Tuesday, December 28, 2010

2011...Looking Forward

2011...
This year I turn 38. I will attend my 20 year high school reunion. I will be married for 18 years. Since knowing that my 20 year reunion is approaching, it has really got me pondering and taking a good look back on my life thus far. My greatest joy in life is my family. I am so grateful I made the decision to be a stay at home mother. Staying at home with my children makes me feel pure joy and happiness. I feel I have accomplished much, and feel very proud with the route I decided to take with my life. What does the next 20 years have in store for me? I will most likely see my 2 oldest marry and have children. Do I go back to school and start a career? Maybe. I think that might be nice, once my children are grown.
What do I want to accomplish in 2011?
I would love to live in a new home. It's time for us to move on. Now that Mason has a career plan in place here in SLC, it's time to get settled into a bigger home.
I have been thinking a lot lately about "serving my fellow man". I know that when we die, we will be asked "what have you done to serve your fellow man?" I feel I don't do enough at all. I want to change this about myself.
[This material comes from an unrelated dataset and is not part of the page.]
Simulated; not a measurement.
{"formula": "LaCoSn2", "space_group": "Cmcm", "property": "orbital make-up of the electronic states", "method": {"name": "r²SCAN, with Löwdin's projections of the states", "program": "our DFT code", "known_error": "In our tests on 61 crystals, our DFT code and VASP agreed within 0.05 eV on a centre and 1 point on a share nine times in ten, but another choice of orbitals often changes a share by 10 to 60% of itself, and typically moves a centre by 0.1 eV, or by 0.3 for an early metal's d and 0.7 for a metal's p."}, "notes": ["Our DFT code projects the states on free atoms' orbitals, made orthogonal by Löwdin's method, and our own script averages over energy, so counts and shares are approximate.", "A shell's centre is the mean energy of the middle 80% of its filled states, over all its element's atoms, and its marks are the means around their 10% and 90% points. Its count includes its share of the bonds, so a formally empty shell has one too.", "Energies are from the Fermi level, and states are counted down to −12 eV, or −17 for La 5d, Sn 5s and Sn 5p. A shell may have gaps between its marks, so its centre is a mean and needn't be a level. Weight in a distant band can pull a mark far out, and the centre too.", "Densities of states are of both spins, and are converged to about 5%, except beside narrow peaks and in dips. Those at the Fermi level are averaged over about 0.1 eV, so beside a steep edge they take in its tail.", "The rest of the states lies in shells that aren't named, such as most elements' outer s, or in no orbital, as between the atoms. Most metals' empty p shells aren't projected on, so their neighbours' counts and shares take in part of that weight.", "The d shell of La is wide enough to take in part of the neighbours' states, so its weight in the filled states and at the Fermi level can be too high.", "The f shell of La is empty in the free atom, so its count is mixed in from other states, and its weight in the filled states and at the Fermi level depends much on the projection.", "These states are calculated without spin–orbit coupling, which would split Sn 5p.", "The remaining notes are on the crystal's structure and ground state.", "r²SCAN puts the magnetic metals Cr, Fe and Co too low in energy beside many of their compounds, so one that has been made can seem unstable, most of all where that element is among its competing phases.", "r²SCAN can give a metal moments that are too large, or that the real one lacks, and can choose the wrong order."], "caution": "The crystal's structure or ground state is in some doubt; see the notes after the results.", "structure": {"cell": {"a": 4.561, "b": 17.299, "c": 9.504}, "sites": [["La", "4a", 0, 0, 0], ["La", "4c", 0, 0.2058, 0.25], ["Co", "8f", 0, 0.3552, 0.5031], ["Sn", "4c", 0, 0.4094, 0.25], ["Sn", "4c", 0, 0.5763, 0.25], ["Sn", "8f", 0, 0.1961, 0.5854]], "relaxed_in": "r²SCAN", "starting_structure": "a guess, made by putting other elements into another crystal's structure, and relaxing or resizing it with learned potentials"}, "values": {"filled_shells": {"La 5d": {"electrons_per_atom": 2.3, "centre_eV": -2.38, "lower_mark_eV": -7.2, "upper_mark_eV": -0.5}, "La 4f": {"electrons_per_atom": 0.2, "centre_eV": -1.46, "lower_mark_eV": -4.4, "upper_mark_eV": -0.2}, "Co 3d": {"electrons_per_atom": 7.9, "centre_eV": -1.66, "lower_mark_eV": -3.0, "upper_mark_eV": -0.5}, "Sn 5s": {"electrons_per_atom": 1.4, "centre_eV": -7.48, "lower_mark_eV": -9.5, "upper_mark_eV": -3.7}, "Sn 5p": {"electrons_per_atom": 2.7, "centre_eV": -2.71, "lower_mark_eV": -6.3, "upper_mark_eV": -0.8}}, "states_at_the_fermi_level_per_eV_per_atom": 0.41, "mean_states_per_eV_per_atom_in_ranges_from_the_fermi_level": {"−1.5 to 0 eV": 1.01, "−0.3 to 0 eV": 0.54, "0 to 0.3 eV": 0.57, "0 to 1.5 eV": 0.55}, "shares_at_the_fermi_level_percent": {"Co 3d": 45, "Sn 5p": 22, "La 5d": 21, "La 4f": 4, "Sn 5s": 3, "the rest": 6}, "states_at_the_fermi_level_per_eV_per_atom_of_its_element": {"La 5d": 0.34, "La 4f": 0.063, "Co 3d": 0.73, "Sn 5s": 0.026, "Sn 5p": 0.18}}, "ground_state": {"method": "r²SCAN", "program": "our DFT code", "energy_above_hull_meV_per_atom": 86, "magnetic_order": "antiferromagnetic"}, "notes_on_the_results": {"notes": ["Within 1.5 eV of the Fermi level the density of states, per eV and atom and averaged over about 0.1 eV, is highest (1.43) at −0.80 eV. Within 1.5 eV of the Fermi level it is lowest (0.40) at +0.90 eV.", "The remaining notes are on the crystal's structure and ground state.", "Another structure of this formula, one built by analogy with a form of LaNiSn₂, in space group Cmcm too but with its atoms arranged differently, lies 61 meV per atom below the crystal.", "In its magnetic order, a distortion shifts atoms by up to 0.03 Å, which is averaged out in the structure that is given."]}, "run_times": {"this_property": ["Our DFT code, r²SCAN single point with density of states (32 atoms, 4×4×4 k-mesh, 448-point k-mesh for the density of states, spin-polarised): 5.8 min on 16 vCPUs (AMD EPYC)."]}}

My patriarchal blessing stresses this to me over and over. I am feeling the push from within that this is something I must do.
I want 2011 to be a big year for me. I am looking forward with much gladness and eagerness. 2010 was a big year for our family. There was much prayer and pondering on which path to take in the many forks in the road. This year, I am looking for more personal growth. I have thought a lot lately about the atonement. I have realized that I don't repent and use the atonement as I should be. Christ suffered for all of my sins, and I realized "am I just letting him suffer for them for nothing"? He did suffer for them, and what a WASTE not to repent. This is something I would like to work on.